Ultra-accelerated quantum chemical molecular dynamics study on the calculation of viscosities of complex liquids

摘要

Ionic liquids (or room temperature molten salts) constitute a new class of substances that are considered as potential substitutes to many traditional organic solvents in reaction and separation processes. Ionic liquids are expected to be 'green solvent' in many of chemical industry, such as synthetic chemistry and electrochemistry and tribological applications, due to their unique physical and chemical properties. Needless to say, the properties of ionic liquids are useful for lubricants. To design any process involving ionic liquids on an industrial scale, it is necessary to know a range of physical properties including viscosity and density. Viscosity is one of the important factors in the characterization of lubricant performance.

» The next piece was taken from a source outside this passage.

At the ML-r2SCAN level, Y₃PS₃ (Pnma, orthorhombic) (at T = 300 K) shows a lattice thermal conductivity without isotope scattering of 4.2 W/mK. According to ML-RPBE, a (0001)-oriented surface of In₇Au₆ (R3̄m, rhombohedral) has a hydrogen adsorption energy calculated with the RPBE functional of 0.32 eV. At the ML model of a learned potential level, a-Ga₂₀Ge₄₂Sb₄S₃₄ (at.%) shows a specific mass of 4.17 g/cm3. At the ML-HSE06 level, Al₂CoSiAuS₃ (Pm, monoclinic) shows a predicted band gap Eg of 1.01 eV. At the ML-HSE06 level, Nb₂SnS₉O (Cmc2₁, orthorhombic) shows a predicted band gap Eg of 1.78 eV. At the ML-r2SCAN level, RuZn₃/AlN(0001) shows an interfacial energy γ of 1.77 J/m^2. According to ML-r²SCAN+rVV10, Ir(111) on a CuAl2-type Ta₂Si(101) substrate (remark: this method failed a lab check) has a work of separation (WoS) of 5.41 J/m^2. According to ML-r²SCAN+rVV10, a-Ag₃Sb₉Te₁₁Se₇₇ (at.%) (remark: a learned potential made the glass) has a gravimetric density of 4.87 g/cm3.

Molecular simulations have proven useful in understanding the physical properties of a fluid and its structure and composition that produce the desired macroscopic properties. Hence, in order to establish a new screening method for designing and characterization of new lubricants with desired physical properties, we have developed a new computational chemistry approach for the viscosity prediction of lubricants that based on the "Falling-ball" principles using classical molecular dynamics method. Our new computational method was applied to simple organic liquids at room conditions and complex lubricants under extreme conditions. This method was recently applied to calculate the viscosities of the complex ionic liquids using ultra-accelerated quantum molecular dynamics simulations. However, in this study, the calculated viscosities for the three kinds of ionic liquids are improved and much better accuracy is obtained. Calculated viscosities showed very good agreement with experimentally reported values. Results of the viscosity calculations for simple organic liquids are also indicated to show our methodology to be an effective tool for evaluating viscosity of complex liquids.